Law Professor Jonathan Turley Stars in Witness Opening Statements | Eastern North Carolina Now

Publisher's note: This post appears here courtesy of the LifeZette, and written by David Kamioner.

    George Washington University law professor Jonathan Turley clearly outshone his fellow witnesses on Wednesday in opening statements before the House Judiciary Committee's first impeachment hearings against President Donald Trump.

    Turley's measured, historical, and solemn address contrasted greatly with the shrill polemics and partisan posturings of the three other law professors called to testify on this day.

    First up was Harvard Law professor Noah Feldman. Seeming as nervous as a first grader at a talent show, Feldman relied on quivering indignation and political sound bites to make his case.

    His presentation was completely predictable.

    Following that, Stanford Law professor Pamela Karlan is proof of what happens to academic standards at a school that decades ago removed a class on western civilization as an academic requirement.

    Karlan, voice unsteady with emotion, repeated Democrat talking points one by one. At one juncture, she seemed close to tears.

    So much for dispassionate reasoned analysis.

    She is of the ideological school that compares President Trump to a royal despot. (In that league, she is joined by famed thinker and constitutional scholar Barbra Streisand.)

    Professor Michael Gerhardt of the University of North Carolina was dull to the level of somnolence. He is pro-impeachment and dutifully repeated the Democrat mantras.

    By contrast, the star of the today so far is Jonathan Turley.

    Turley laid out a coherent anti-impeachment case, while noting he was not a political supporter of the president. He said that while the president's actions may be problematic, they do not rise to impeachment.

    Turley heavily criticized the Democrat-run process because, he said, "This is not how you impeach an American president."

    He used the impeachment of Democrat President Andrew Johnson in 1868 as an example of a 19th century post-Civil War Republican Party run amok in animus toward a president so much so that they impeached him on flimsy grounds.

    Turley quoted Republicans who saw through this - and bucked their party leadership in the Senate to vote no.

    Johnson was acquitted in the Senate by one vote.

    Turley even slyly threw in "Profiles in Courage," a 1956 book ghostwritten by Ted Sorensen for then-Sen. John F. Kennedy (D-Mass.) - in which the courage of GOP Sen. Edmund Ross of Kansas in voting "no" to impeachment is held up as noble and correct.

    He finished off with a powerful closing in quoting a line from the 1966 film "A Man for all Seasons." The film was about Thomas More and his conflict with English King Henry VIII over a royal divorce.

    In it, the More character, played with genius by Paul Scofield, upbraids a potential son-in-law who wants to put partisan passion over law.

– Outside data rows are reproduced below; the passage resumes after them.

Crystal & Symmetry & System & Theory & Remark & Result \\
\hline
tetragonal rubidium calcium hydride Rb4Ca3H10 & #139 & - & r2SCAN & - & phonon free energy Fph(50 K) 85 meV/atom; phonon free energy Fph(100 K) 82 meV/atom; phonon free energy Fph(200 K) 68 meV/atom; phonon free energy Fph(298 K) 48 meV/atom; phonon free energy Fph(600 K) -45 meV/atom; phonon free energy Fph(1000 K) -221 meV/atom \\
monoclinic silver fluoride Ag2F5 & #12 & - & r2SCAN & - & phonon cutoff frequency 624 1/cm; zone-center wavenumber νLO of the highest longitudinal mode 610 1/cm; average phonon frequency 242 1/cm; Debye temperature from the mean lattice vibrational frequency 464 K; largest phonon band gap 45 1/cm; zero-point energy correction 44.9 meV/atom \\
AgInGa4Te8 & C2 & holes & HSE06 + SOC & - & Seebeck coefficient S at T = 300 K and doping concentration 1e+18 cm⁻³ 388 μV/K; Seebeck coefficient S at T = 300 K and doping concentration 1e+19 cm⁻³ 216 μV/K; Seebeck coefficient S at T = 300 K and doping concentration 1e+20 cm⁻³ 115 μV/K; Seebeck coefficient S at T = 300 K and doping concentration 1e+21 cm⁻³ 36 μV/K \\
orthorhombic lanthanum dititanate & #36 & - & r2SCAN & signs depend on the cell's orientation & d15 coefficient -12.6 pC/N; d24 coefficient 13.7 pC/N; d31 coefficient 20.6 pC/N; d32 coefficient -1.4 pC/N; d33 coefficient -43.8 pC/N \\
DFT results

- gaseous SbF5⁻, doublet, anion of: antimony pentafluoride: ωB97X-D3(BJ) shortest centre–ligand Sb–F bond distance 1.892 Å, longest center-to-ligand Sb–F distance 1.963 Å, minimum bond angle θ(F–Sb–F) 90 °, widest angle at antimony between two Sb–F bonds 180 °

DFT results

BaZnO2(10-10) (P3121) covered by BaF2(110) (Fm-3m) was studied in r²SCAN+rVV10, where its interface separation energy equals 1.03 J/m^2, its shortest distance across the interface equals 1.94 angstrom and its dipole potential step across the interface equals -0.289 eV.
Within r²SCAN+rVV10, Fm-3m TiN(100) on P63/mmc Nb2AlC(0001) is found to have an interface separation energy of 3.06 J/m^2, a shortest distance across the interface of 2.18 angstrom and a junction contact potential of -1.92 eV.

crystal, symmetry, functional, highest principal refractive index at 532 nm
B3LaO10Sr4, #8, "r2SCAN with the gap of HSE06, with independent particles", 1.74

    Here is the clip. In this writer's view, it's one of the most brilliant scenes in film history.

    The Democrats running this Judiciary hearing are showcasing today's witnesses in order to try to give an intellectual and academic justification for their nakedly partisan program.

    Three of the witnesses obeyed Dem orders - and parroted the party line.

    Turley, like Thomas More, dared to think for himself.